The maximum attractive force between two carbon black particles depends on the thickness of the adsorbed polymer layer because when the surface-to-surface distance between the particles reaches 2L, the strong polymer steric hindrance exceeds the van der Waals attraction and becomes dominant. For smaller polymer layer thicknesses, the two particles come closer together, resulting in stronger van der Waals attraction between the particles. Therefore, as the volume fraction of carbon black particles increases from 0.9% to 3.2%, the viscosity increases sharply.

Continuing with the addition of graphite particles with a volume fraction of 26% to the carbon black suspension, the carbon black particles still form a network, and the graphite particles are embedded within the carbon black network. As colloidal interactions primarily occur between particles ranging in size from hundreds of nanometers to several micrometers, at lower shear rates, the viscosity of the entire graphite slurry is similar to that of the carbon black and polymer solution, with a relatively small impact from the graphite particles.

However, as the shear rate increases, the fluid dynamic interactions become stronger, and the shear forces between the graphite particles start to dominate the viscosity. In summary, nano-sized particles such as carbon black and CNTs have a greater impact on viscosity due to their strong interactions.
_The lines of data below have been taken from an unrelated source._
Compound	Symmetry	Case	experiment	Theory	Remark	Result
CdCl2	-	free-standing 2D crystal, biaxial in-plane strain ε = +0.8%	-	PBEsol	-	strain energy Es 0.310 meV per atom; average in-plane stress σ2D (+ tensile, − compressive) 0.320 N/m
PtSn4	Ccce	+3% [001] uniaxial strain	PtSn4 (Ccce): a = 6.404, b = 11.309, c = 6.365 Å (single crystal, 100 K, single-crystal X-ray diffraction, on the paper's own axes)	r2SCAN	doubtful: the k-mesh, or the interpolation on it, may be too coarse	a 6.418 Å; lattice constant c 6.652 Å
BaTiO3	Amm2	+1.5% [001] uniaxial strain	unstrained BaTiO3 (orthorhombic, Amm2): refractive index 2.395 (at 589 nm, least principal value); unstrained BaTiO3 (tetragonal perovskite, P4mm): electronic permittivity 5.3 (single crystal, ellipsometry)	PBEsol	-	lowest optical phonon frequency at Γ (imaginary shown as negative) 94.36 cm⁻¹; orientationally averaged electronic relative permittivity εr,∞ 5.848; directionally averaged long-wavelength refractive index 2.418
GaAl2N3	I-4m2	-	-	PET-OMAD-S (machine-learned potential)	-	bulk modulus K 190 GPa
ordered InP0.5As0.5	P3m1	-	-	HSE06	-	computed minimum direct energy gap 0.886 eV
Mo3Fe3Ga2C2	P-4m2	-	-	PBE	-	calculated density 8.102 g/cc; mean nearest-neighbour (NN) spacing 2.127 Å; a 4.000 Å; lattice constant c 7.927 Å; mean distance between the molybdenum site and the 2 closest atoms 2.026 Å
Zn2PH	P-6m2	at 2 gigapascals	-	PBEsol	-	mean atomic volume 15.4 Å^3/atom
MnZn4S5	P6_3mc	-	-	PBE	-	electron band mass 2.49 m₀
Lu4Sb3P	Pm-3m	-	-	PET-MAD-S 1.6 (machine-learned potential)	-	heat of formation -1.30 eV atom⁻¹
cubic ZnSe	-	(001) in-plane biaxial strain of +2.4%	unstrained ZnSe (F-43m): volume 22.76 Å³/atom (diffraction)	r2SCAN	-	mean atomic volume 23.0 Å^3/atom
MgSc2O4	I4/mmm	-	-	PBEsol	-	computed minimum direct energy gap 3.079 eV
body-centered cubic Ru	-	-	Ru (P63/mmc): volume 13.55 Å³/atom (diffraction)	LDA	-	mean atomic volume 13.5 Å^3/atom
HfTiSnSiO8	Pmmm	-	-	MACE-MPA-0 (machine-learned potential)	without LO-TO splitting	top zone-centre optical mode 855 cm⁻¹
Ga4Te3S	P3m1	-2% biaxial strain in the (0001) plane	-	PBE+D3(BJ)	-	lowest optical phonon frequency at Γ (imaginary shown as negative) 17.67 cm⁻¹
PtNiCuAl	P4mm	-	-	PBE	doubtful: it includes the strain energy of another functional's geometry	heat of formation -0.32 eV atom⁻¹
SnO	-	sheet	-	LDA	-	E_vac − E_VBM 5.77 eV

According to r²SCAN+rVV10+SOC, SnGe3Si6 (I-4m2) has a formation energy per atom of 0.06 eV per atom.
According to PET-MAD-S 1.6+D3(BJ) (machine-learned potential), Ca₂Se₄TeZn₃ (Imm2) has a formation energy per atom of -1.19 eV per atom.
According to r²SCAN+SOC, La2ScGe2 (Immm) has a formation energy per atom of -0.85 eV per atom.
At the TM level, AlGa₂O₆Sc (R3̄) (remark: doubtful: it includes the strain energy of another functional's geometry) shows a formation energy per atom of -2.59 eV per atom.
According to optB86b-vdW, AuI₂Na (P6₃/mmc) has a formation energy per atom of -0.79 eV per atom.
According to GGA-PBEsol, Mg₃O₅Zn₂ (C2/m) has a formation energy per atom of -2.21 eV per atom.
At the GGA-PBEsol level, CoRuTaZn (F4̄3m) shows a formation energy per atom of -0.30 eV per atom.
According to optB88-vdW, PbSbY₂Zr₂ (Imma) (remark: doubtful: it includes the strain energy of another functional's geometry) has a formation energy per atom of -0.64 eV per atom.
According to BEEF-vdW, Ge₃SiY₂ (C222₁) has a formation energy per atom of -0.48 eV per atom.
According to GGA-PBEsol, CaCdBr2 (R-3m) has a formation energy per atom of -1.40 eV per atom.
According to PET-OMat-S (machine-learned potential), AlAs₃Ga₄NP (Cm) has a formation energy per atom of -0.30 eV per atom.
According to r²SCAN, Cu₂O₄SiZn (C2/m) has a formation energy per atom of -1.61 eV per atom.
At the GGA-PBEsol level, CuPt-ordered AsIn₂Sb shows a formation energy per atom of -0.11 eV per atom.
According to optPBE-vdW, In₅NSb₄ (I4̄) has a formation energy per atom of 0.00 eV per atom.
According to r²SCAN, AgCuGeS₄Zn (I4̄) has a formation energy per atom of -0.52 eV per atom.
According to HSE06, GaIn₂P₂Sb (P3m1) has a formation energy per atom of -0.22 eV per atom.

Task: estimate the r2SCAN+D3(BJ) result for MgSn2P2 (space group R-3m) (remark: doubtful: it includes the strain energy of another functional's geometry).
Answer: enthalpy of formation -0.27 eV per atom

Q: What does r²SCAN give for Li2Sn3SiTe6 (space group C2/m)?
A: The density of electronic states g(E) within roughly 0.4 eV on either side of the Fermi level is 0.347 states/eV per atom.

Q: What does PBEsol give for AgTcF6 (space group R-3)?
A: The enthalpy of formation is -1.77 eV per atom.

Q: What does PBEsol give for CdAl4As2P2S (space group Pm) (-1.5% biaxial strain in the (001) plane)?
A: The average volume per atom is 21.7 A^3/atom.

Task: estimate the GFN1-xTB (tight binding) result for 21H-SiC (space group P3m1) (-1% biaxial strain in the (0001) plane).
Answer: conduction-band effective mass 0.69 m_e
In experiments on unstrained SiC (phase not stated), the electron mass is 0.6 m_e (mean value).

Q: What does r2SCAN+SOC give for GaIn2BN4 (space group I-42m)?
A: The enthalpy of formation is -0.24 eV per atom.

Q: What does PBEsol give for IrV3N (space group Pm-3m)?
A: The crystal density is 10.27 g/cm³, the mean nearest-neighbour distance is 2.096 angstrom, the a is 3.872 angstrom and the avg. NN distance at the Ir site (12 neighbors) is 2.738 angstrom.

Task: estimate the PBEsol result for Sn2TiO4 (space group P42/mbc) (+4.5% biaxial strain in the (001) plane).
Answer: hole effective mass mh* harmonically averaged over directions 0.897 m_e, strain-induced change in total energy 23.95 meV atom⁻¹ and mean biaxial stress (tension positive) 5.409 GPa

Calculated properties

tetragonal ordered Ta0.5Nb0.5Mo3 [#123], W_{Nb} center, site fraction 1/4 by HSE06 hybrid DFT (remark: doubtful: it includes the strain energy of another functional's geometry) => ΔE_sub 0.29 eV
RuNi4Si10 [C2/m], Co substituting for Ni (site 2 of 2), 1 in 12 by r2SCAN meta-GGA => ΔE_sub -0.41 eV
Ti3Al [P63/mmc], Sb substituting for Ti, 1 in 18 by r2SCAN meta-GGA => ΔE_sub -0.15 eV
orthorhombic SrAg2S2 [#70], K_{Sr} center, site fraction 1/6 by HSE06 hybrid DFT (remark: doubtful: it includes the strain energy of another functional's geometry) => ΔE_sub 3.55 eV
monoclinic ordered Zr0.5Ti1.5VC3 [#12], Pb_{V} center, site fraction 1/6 by r2SCAN meta-GGA (remark: doubtful: two programs disagree under PBEsol) => ΔE_sub 8.09 eV
2H-tungsten diselenide, Fe_{W} center, site fraction 1/8 by r²SCAN+rVV10 => ΔE_sub 2.32 eV
Heusler ScCu2Al, Ti_{Sc} center, site fraction 1/8 by N12 (remark: doubtful: it includes the strain energy of another functional's geometry) => ΔE_sub 0.37 eV
tetragonal Sr2SnO4 (strontium orthostannate) [#138], Pb_{Sn} center, site fraction 1/4 by DFT-LDA (remark: doubtful: it includes the strain energy of another functional's geometry) => ΔE_sub 3.00 eV
NaCl-type tin telluride, Mg_{Sn} center, site fraction 1/16 by SevenNet-l3i5 (machine-learned potential) => ΔE_sub -0.84 eV
orthorhombic CaMg2Ir [#63], In_{Mg} center, site fraction 1/16 by PET-MAD-S 1.6 (machine-learned potential) => ΔE_sub -0.47 eV
2H-niobium diselenide, Cr_{Nb} center, site fraction 1/8 by MACE-MPA-0 (machine-learned potential) (remark: doubtful: it includes the strain energy of another functional's geometry) => ΔE_sub 1.45 eV
Pt2In3 [P-3m1], Cd substituting for In (11-fold site), 1 in 18 by MACE-MPA-0 (machine-learned potential) => ΔE_sub 0.19 eV
TaWMo14 [P4/mmm], Nb substituting for Mo (site 3 of 5), 1 in 28 by r2SCAN meta-GGA => ΔE_sub -0.41 eV
tetragonal Mg3BN3 (magnesium boron nitride) [#123], Sn_{B} center, site fraction 1/4 by GGA-PBEsol => ΔE_sub 5.50 eV
cubic Ce3AlC [#221], Zn_{Al} center, site fraction 1/8 by HSE06 hybrid DFT (remark: doubtful: it includes the strain energy of another functional's geometry) => ΔE_sub 0.89 eV
Sc3Cu3SiGe2 [P31m], Au substituting for Cu, 1 in 9 by r²SCAN+SOC (remark: doubtful: it includes the strain energy of another functional's geometry) => ΔE_sub -0.30 eV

{"formula": "ordered LaCuAl0.5In0.5Ga2", "sg": "Pmm2", "case": "on the lattice of La2Au2AlInGa4", "xc": "r2SCAN meta-GGA", "mean nearest-neighbour (NN) spacing [Å]": 2.667, "average of the 5 shortest interatomic distances from the Cu site [Å]": 2.542}
{"formula": "KRuO3", "sg": "P21/c", "case": "+1% biaxial strain in the (001) plane, other dimensions held", "xc": "HSE06 hybrid DFT", "remark": "doubtful: two programs disagree under PBEsol", "calculated bandgap [eV]": 2.34}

The microscale mechanism for the graphite, CMC, and water system is similar. As shown in the figure, when the CMC concentration is low (lower part of the figure) and the graphite concentration is low, an adequate amount of CMC is adsorbed on the particle surfaces, inhibiting the aggregation of graphite particles. With increasing graphite concentration, the amount of CMC adsorbed on each graphite particle decreases (lower center of the figure), weakening the interactions between particles. This results in a decrease in viscosity in the low shear rate region and the emergence of shear thinning in the high shear rate region.

Further increasing the graphite concentration causes a further reduction in the amount of CMC adsorbed on each particle, weakening the interactions between graphite particles and leading to aggregation (lower right corner of the figure). This results in an increase in viscosity and data fluctuations. When the CMC concentration is increased (upper part of the figure), even at higher graphite concentrations, there is enough CMC adsorbed on the graphite surface to disperse the graphite particles. Therefore, the viscosity does not increase significantly, and shear thickening is also suppressed in the high shear rate range.

The CMC with the highest molecular weight provides stronger steric hindrance interactions, thus exerting a greater influence on viscosity and shear thickening.

In addition to encapsulation (a), the interactions between polymers and particles also include (b) the formation of a three-dimensional network structure with the binder, where steric hindrance prevents particle aggregation, and (c) bonding between the binder and the surface of active particles, connecting the particles together. This results in the formation of a gel structure in the slurry, leading to higher viscosity.

For high nickel materials, when PVDF binder is used, the presence of residual alkali groups on the material surface can lead to dehydrofluorination reaction of PVDF, resulting in the formation of carbon-carbon double bonds (C=C) in the polymer. These C=C double bond structures further promote cross-linking between PVDF chains, forming a gel network throughout the electrode slurry. This cross-linking is an irreversible reaction, making it difficult to reduce the viscosity of the gel-like slurry by means such as adding solvents.